Thanks everyone for your advice.
 
The would both, if the same rating, cost the same to run and produce the same heat output. The difference being the convector would produce the heat quicker and it would stop producing heat quicker. The oil filled will lag, because it needs to heat the oil mass first.
That's not true for the intermittent use the OP is enquiring about. Oil filled radiator would use more energy because of the latency.
 
That's not true for the intermittent use the OP is enquiring about. Oil filled radiator would use more energy because of the latency.
Yes an oil filled radiator will need switching on before a fan heater to get the room to temperature, it seems simple maths, if the radiator takes 10 minutes to get warm then it will need to switch on 10 minutes earlier, for UFH looking at an hour earlier, and for a storage radiator maybe 2 hours earlier.

However it is really not that simple, if the panel heater turned on/off enough times to have the same hysteresis as the oil filled radiator switching every 20 minutes, then the contacts would soon burn out, only way would be a solid state relay.

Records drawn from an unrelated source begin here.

Task: estimate the r2SCAN+rVV10 result for phenol adsorbed on α-quartz SiO2(0001) with 9.7 geminal silanols per nm² (coverage 0.70 per nm², intact).
Answer: net Bader charge of the adsorbate 0.03 e and adsorption-induced vacuum level shift -0.13 eV

Q: What does HSE06 (relaxed in HSE06) give for the O-site N dopant in a-InGaZnO<sub>4</sub> (at an O site originally bonded to Ga at 1.84 Å, Ga at 1.88 Å, Zn at 2.03 Å) (remark: a learned potential made the glass; not checked against measurements, and a related check on crystals missed; one site in one model)?
A: The O vacancy filling energy relative to ½N<sub>2</sub> (q = 0 empty, q = -1 filled, E<sub>F</sub> at the CBM, negative if exothermic) is 0.25 eV and the O vacancy filling energy relative to ½N<sub>2</sub> (q = +2 empty, q = -1 filled, E<sub>F</sub> at the CBM, negative if exothermic) is 0.08 eV.

Q: What does HSE06 give for polar orthorhombic (space group No. 29) Hf<sub>0.5</sub>Zr<sub>0.5</sub>O<sub>2</sub> co-substituted with Y (6.25% of cation sites) and Sc (6.25% of cation sites) plus compensating O-site vacancies (3.12% of O sites) (stress-free, one quasi-random Hf14Zr14Y2Sc2O62 cell, single domain, axis 1 the long one and 3 along the polarization as counted from fluorite) (remark: not checked against measurements; the polar phase is strongly distorted)?
A: The piezoelectric tensor element e31 is 3.33 C/m², the piezoelectric tensor element e32 is -0.84 C/m², the piezoelectric tensor element e15 is 0.13 C/m² and the piezoelectric tensor element e24 is 0.83 C/m².

Q: What does optB88-vdW//r2SCAN+rVV10 give for the reaction Ru(C6H6)(chd) → C12H13Ru* + H* (by C-H scission; Ru(C6H6)(chd) = (benzene)(1,3-cyclohexadiene)ruthenium) on clean Co(0001) (0.84 nm² cell) (remark: r2SCAN+rVV10 missed its lab check on barriers; a higher saddle may lie on the way; crowded by its periodic images)?
A: The apparent activation energy relative to the separated reactants is -0.74 eV.

Task: estimate the r2SCAN result for a vacancy of Si in 4H-SiC (space group P63mc) (on the quasi-cubic site of Si, net spin 3 μB at charge -1 and 2 μB at charge -2, in a metastable form at charge -1) (remark: such energies were too low in their lab check).
Answer: photon energy of vertical emission on electron capture at charge -1, if radiative 0.33 eV, vertical absorption energy for exciting an electron from the defect at charge -2 to the conduction band 0.89 eV, vertical luminescence energy for valence-band hole capture, initial defect charge -2 1.72 eV and vertical photoionization energy for hole emission from charge state -1 2.28 eV

Q: What does HSE06 give for interstitial Au in Si2ON2 (space group Cmc21)?
A: The shortest Au–O bond length, q = +1 is 2.32 Å, the shortest Au–O bond length, q = 0 is 2.55 Å and the shortest Au–O bond length, q = -1 is 2.42 Å.

Task: estimate the r2SCAN+rVV10 result for a 4-atom Cu cluster on fluorinated α-Al2O3(0001), with 15.3 bridging F per nm² (lowest heaped or upright form).
Answer: shortest Cu-Cu distance in the cluster 2.23 Å, shortest adsorbate–F(surface) distance 2.19 Å, net Bader charge of the cluster 0.06 e, net Hirshfeld spin moment of the cluster 0.0 μB and E<sub>adh</sub> (vs. isolated cluster at its as-adsorbed geometry, positive if bound) 0.54 eV

Task: estimate the r2SCAN+SOC result for Pt5Bi8I3 (space group C2/m) (r2SCAN structure, axes b < c < a) (remark: without dispersion, so weakly bound layers or chains may lie too far apart).
Answer: resistivity scaling figure of merit ρλ (constant-λ approximation, from orientation-averaged σ) 57.6 ×10⁻¹⁶ Ω m²

Q: What does transition-state theory on rev-vdW-DF2//r2SCAN+rVV10 give for the reaction O-H* + MoCl5 → O-MoCl4* + HCl at a full inhibitor layer of 3-hexyne (bound by hexyne + H* → C6H11*; 2.7 per nm²) on amorphous MoO<sub>3</sub> with an OH density of 4.1 nm⁻², as a model of native Mo oxide (1.46 nm² cell, gas at 10 Pa) (remark: not checked against measurements; a higher saddle may lie on the way; from a constrained structure, not a true saddle; one patch of a glass that a learned potential made; the products lie above the transition state; with estimated vibrations)?
A: The Arrhenius activation energy referenced to the adsorbed state at 400 °C is 0.76 eV, the lg(k/s⁻¹) for the reaction starting from the adsorbed state, 400 °C is 8.5 and the log10 γ (γ = reaction probability per collision) at 400 °C is -5.7.

Task: estimate the transition-state theory on PBEsol result for a single Ru adatom on the Ru_0.75Bi_0.25 surface alloy on Ru(0001) (alloyed in the top layer only) (remark: not checked against measurements; the search for paths was incomplete; a lower route may have been missed; the clean slab's structure differs between functionals; the added element's arrangement is assumed; the prefactor is assumed, and may be tenfold off).
Answer: adatom-surface atom exchange rate per path at 25 °C 0.28 s⁻¹, adatom-surface atom exchange rate per path at 100 °C 120 s⁻¹, adatom-surface atom exchange rate per path at 250 °C 120000 s⁻¹ and adatom-surface atom exchange rate per path at 400 °C 5.4e+06 s⁻¹

Task: estimate the PBEsol + Boltzmann transport with a constant mean free path result for Heusler Ni<sub>2</sub>HfGa (r2SCAN structure) (remark: the same calculation in r2SCAN missed its lab check; the mean Hall coefficient's sign depends on the scattering that is assumed).
Answer: 295 K ordinary Hall coeff. (low field, − for electrons, + for holes) 0.002 ×10⁻¹⁰ m³/C

Task: estimate the LAK on r2SCAN geometries result for a Zn atom (neighbours O at 1.98, 2.00, 2.03 and 2.10 Å; nearest metal Ga at 3.19 Å; 2.49 Å from the defect) at interstitial H (charge 0; as H on metal; nearest metals Zn at 1.7 Å, In at 2.3 Å, Zn at 2.5 Å, Ga at 2.6 Å and Ga at 3.2 Å) in amorphous 1:3:6 indium-gallium-zinc oxide (remark: a learned potential made the glass; the structure isn't a minimum in HSE06; this form is never the stable one in HSE06).
Answer: spin-up minus spin-down s-electron count in the atomic PAW sphere -0.002 electrons, p-orbital spin population in the atom's PAW sphere -0.002 electrons and d-orbital spin population in the atom's PAW sphere 0.001 electrons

So in general the panel heater has a larger hysteresis so at the peaks greater losses.

As to the fan heater, my first house had hot air central heating, which produces a dry atmosphere and also circulates air past cold areas, so normally next to the window is cooler than centre of the room, but circulating the air this is not the case so bigger loses.

Also a panel heater is normally screwed to the wall, for safety don't what it knocked over, but the heavier oil filled radiator is often on its own wheels and further from the wall, so heats the room more and wall less.

So in real terms impossible to measure the efficiency, same with a lot of so called efficiency claims, my vented tumble drier is sitting in an unheated room with the window open, it is likely far more efficient to when the same tumble drier was in my kitchen in the last house drawing in damper air which had been pre-heated by the central heating, and the replacement air also needed heating by the central heating.

I like the idea of fan kick space heaters in the kitchen, but both this house and last house where the radiator was there was no room to fit cupboards, so not needed that much.

Every home is different and need to select what suits your home, not anyone else's.